* To do
Transcribe the records underneath word for word, and leave no line out.

* Data provided
===
DFT results

crystal & symmetry & case & observed & method & result \\
\hline
CoBe5 & F-43m & - & - & r2SCAN & E$_{form}$ -0.14 eV per atom \\
TlSmW$_2$O$_8$ & C2/c, No. 15 & (110) facet & - & r2SCAN+rVV10 & specific surface energy 0.90 J/m² \\
TlSbTe$_2$ & R$\bar{3}$m, No. 166 & (10$\bar{1}$7) facet & - & r2SCAN+rVV10 & specific surface energy 0.34 J/m² \\
PbPdO$_2$ & Imma, No. 74 & - & volume = 15.05 Å³/atom (diffraction) & r2SCAN & atomic volume 15.2 Å³/atom \\
Al$_3$Ge & Cmcm, No. 63 & - & - & r2SCAN & crystal density 3.57 g cm⁻³; decomposition energy ΔE$_d$ (compound minus competing phases) 35 meV per atom; E$_{coh}$ 3.63 eV per atom; DOS at E$_F$ 0.33 per eV per atom \\
Gd$_2$ZrO$_5$ & Cmcm, No. 63 & - & - & r2SCAN & crystal density 6.24 g cm⁻³; decomposition energy ΔE$_d$ (compound minus competing phases) 54 meV per atom; E$_{coh}$ 7.19 eV per atom \\
Zr$_2$CN & Fd$\bar{3}$m, No. 227 & (100) facet & - & r2SCAN & work function Φ 2.75 eV \\
Sm$_3$Ni$_6$Sb$_5$ & P$\bar{6}$, No. 174 & - & - & r2SCAN+rVV10 & E$_{form}$ -0.67 eV per atom \\
orthorhombic Bi$_4$Ti$_3$O$_{12}$ & Aea2, No. 41 & (171) facet & - & r2SCAN & specific surface energy 0.92 J/m² \\
CsKHgGeTe$_4$ & C2/c, No. 15 & - & - & r2SCAN+rVV10 & bulk elastic modulus 17 GPa \\
KBeAs & P6$_3$/mmc, No. 194 & - & - & r2SCAN+rVV10 & crystal density 3.05 g cm⁻³; decomposition energy ΔE$_d$ (compound minus competing phases) 15 meV per atom; E$_{coh}$ 3.16 eV per atom \\
MgCu & Pm$\bar{3}$m, No. 221 & - & - & r2SCAN, from the optical spectrum & free-carrier plasma frequency ω$_p$ 8.67 eV \\
Sr$_3$MgGe$_2$O$_8$ & C2/c, No. 15 & - & - & r2SCAN & bulk elastic modulus 98 GPa \\
Mg$_2$Zn$_5$Al$_2$(Br$_2$Cl)$_2$(OH)$_{14}$F$_4$ & P$\bar{1}$, No. 2 & - & - & r2SCAN+rVV10 & modulus of rigidity 14 GPa; modulus of elasticity 36 GPa \\
Ir$_2$Be$_3$ & I4/mmm, No. 139 & - & - & PBEsol & calculated VBM–CBM gap 0.00 eV \\
MgPdF$_6$ & R$\bar{3}$, No. 148 & - & - & r2SCAN & E$_{form}$ -2.38 eV per atom \\
NaCl-type InSb & - & - & InSb (zincblende, F-43m): band gap = 0.18 eV (298 K) & HSE06 & calculated VBM–CBM gap 0.00 eV \\
Lu$_5$CN$_4$ & I4/mmm, No. 139 & - & - & r2SCAN & spin polarization P of the electric current (P < 0 for minority spin) 0.00 %; smallest unscreened plasma frequency for any polarisation direction 2.83 eV; largest principal plasma frequency 3.40 eV; resistivity–mean free path product 22.1 10⁻¹⁶ Ω m²; best-axis ρλ product 20.7 10⁻¹⁶ Ω m²; highest ρλ among the transport axes 25.9 10⁻¹⁶ Ω m² \\
InAlO$_3$ & P6$_3$/mmc, No. 194 & - & - & HSE06 & E$_{form}$ -2.36 eV per atom \\
BaSnIr$_2$O$_6$ & C2/m, No. 12 & - & - & r2SCAN & modulus of rigidity 44 GPa; modulus of elasticity 114 GPa \\
HfZrRuPtSnTe & Pmm2, No. 25 & - & - & r2SCAN & E$_{form}$ -0.88 eV per atom \\
Zr$_2$MoN$_2$ & P4/nmm, No. 129 & spin-orbit: if heavy & - & r2SCAN & electrical resistivity due to phonon scattering at 300 K in the direction of highest conductivity (r²SCAN plus any spin-orbit coupling correction) 10.13 μΩ-cm; maximum-to-minimum directional resistivity ratio from r2SCAN with any spin-orbit coupling correction 10.90; phonon contribution to the resistivity at 77 K from Ziman's formula with the r2SCAN functional and any spin-orbit coupling (SOC) correction 1.20 μΩ-cm; temperature coefficient of the phonon-limited resistivity at 300 K (r2SCAN, with any spin-orbit correction) 0.432 % per K; τ$_{Drude}$ (300 K, r2SCAN, SOC-corrected where applicable) 11.9 fs; plasma frequency ω$_p$ (r²SCAN, with any spin-orbit correction) 5.32 eV \\
MgZn$_3$O$_4$ & P$\bar{4}$3m, No. 215 & - & - & r2SCAN & modulus of rigidity 43 GPa; modulus of elasticity 118 GPa \\
MoO(SO$_4$) & P2$_1$/m, No. 11 & - & - & r2SCAN+U & bulk elastic modulus 67 GPa \\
===
* Result of this exercise
DFT results

crystal & symmetry & case & observed & method & result \\
\hline
CoBe5 & F-43m & - & - & r2SCAN & E$_{form}$ -0.14 eV per atom \\
TlSmW$_2$O$_8$ & C2/c, No. 15 & (110) facet & - & r2SCAN+rVV10 & specific surface energy 0.90 J/m² \\
TlSbTe$_2$ & R$\bar{3}$m, No. 166 & (10$\bar{1}$7) facet & - & r2SCAN+rVV10 & specific surface energy 0.34 J/m² \\
PbPdO$_2$ & Imma, No. 74 & - & volume = 15.05 Å³/atom (diffraction) & r2SCAN & atomic volume 15.2 Å³/atom \\
Al$_3$Ge & Cmcm, No. 63 & - & - & r2SCAN & crystal density 3.57 g cm⁻³; decomposition energy ΔE$_d$ (compound minus competing phases) 35 meV per atom; E$_{coh}$ 3.63 eV per atom; DOS at E$_F$ 0.33 per eV per atom \\
Gd$_2$ZrO$_5$ & Cmcm, No. 63 & - & - & r2SCAN & crystal density 6.24 g cm⁻³; decomposition energy ΔE$_d$ (compound minus competing phases) 54 meV per atom; E$_{coh}$ 7.19 eV per atom \\
Zr$_2$CN & Fd$\bar{3}$m, No. 227 & (100) facet & - & r2SCAN & work function Φ 2.75 eV \\
Sm$_3$Ni$_6$Sb$_5$ & P$\bar{6}$, No. 174 & - & - & r2SCAN+rVV10 & E$_{form}$ -0.67 eV per atom \\
orthorhombic Bi$_4$Ti$_3$O$_{12}$ & Aea2, No. 41 & (171) facet & - & r2SCAN & specific surface energy 0.92 J/m² \\
CsKHgGeTe$_4$ & C2/c, No. 15 & - & - & r2SCAN+rVV10 & bulk elastic modulus 17 GPa \\
KBeAs & P6$_3$/mmc, No. 194 & - & - & r2SCAN+rVV10 & crystal density 3.05 g cm⁻³; decomposition energy ΔE$_d$ (compound minus competing phases) 15 meV per atom; E$_{coh}$ 3.16 eV per atom \\
MgCu & Pm$\bar{3}$m, No. 221 & - & - & r2SCAN, from the optical spectrum & free-carrier plasma frequency ω$_p$ 8.67 eV \\
Sr$_3$MgGe$_2$O$_8$ & C2/c, No. 15 & - & - & r2SCAN & bulk elastic modulus 98 GPa \\
Mg$_2$Zn$_5$Al$_2$(Br$_2$Cl)$_2$(OH)$_{14}$F$_4$ & P$\bar{1}$, No. 2 & - & - & r2SCAN+rVV10 & modulus of rigidity 14 GPa; modulus of elasticity 36 GPa \\
Ir$_2$Be$_3$ & I4/mmm, No. 139 & - & - & PBEsol & calculated VBM–CBM gap 0.00 eV \\
MgPdF$_6$ & R$\bar{3}$, No. 148 & - & - & r2SCAN & E$_{form}$ -2.38 eV per atom \\
NaCl-type InSb & - & - & InSb (zincblende, F-43m): band gap = 0.18 eV (298 K) & HSE06 & calculated VBM–CBM gap 0.00 eV \\
Lu$_5$CN$_4$ & I4/mmm, No. 139 & - & - & r2SCAN & spin polarization P of the electric current (P < 0 for minority spin) 0.00 %; smallest unscreened plasma frequency for any polarisation direction 2.83 eV; largest principal plasma frequency 3.40 eV; resistivity–mean free path product 22.1 10⁻¹⁶ Ω m²; best-axis ρλ product 20.7 10⁻¹⁶ Ω m²; highest ρλ among the transport axes 25.9 10⁻¹⁶ Ω m² \\
InAlO$_3$ & P6$_3$/mmc, No. 194 & - & - & HSE06 & E$_{form}$ -2.36 eV per atom \\
BaSnIr$_2$O$_6$ & C2/m, No. 12 & - & - & r2SCAN & modulus of rigidity 44 GPa; modulus of elasticity 114 GPa \\
HfZrRuPtSnTe & Pmm2, No. 25 & - & - & r2SCAN & E$_{form}$ -0.88 eV per atom \\
Zr$_2$MoN$_2$ & P4/nmm, No. 129 & spin-orbit: if heavy & - & r2SCAN & electrical resistivity due to phonon scattering at 300 K in the direction of highest conductivity (r²SCAN plus any spin-orbit coupling correction) 10.13 μΩ-cm; maximum-to-minimum directional resistivity ratio from r2SCAN with any spin-orbit coupling correction 10.90; phonon contribution to the resistivity at 77 K from Ziman's formula with the r2SCAN functional and any spin-orbit coupling (SOC) correction 1.20 μΩ-cm; temperature coefficient of the phonon-limited resistivity at 300 K (r2SCAN, with any spin-orbit correction) 0.432 % per K; τ$_{Drude}$ (300 K, r2SCAN, SOC-corrected where applicable) 11.9 fs; plasma frequency ω$_p$ (r²SCAN, with any spin-orbit correction) 5.32 eV \\
MgZn$_3$O$_4$ & P$\bar{4}$3m, No. 215 & - & - & r2SCAN & modulus of rigidity 43 GPa; modulus of elasticity 118 GPa \\
MoO(SO$_4$) & P2$_1$/m, No. 11 & - & - & r2SCAN+U & bulk elastic modulus 67 GPa \\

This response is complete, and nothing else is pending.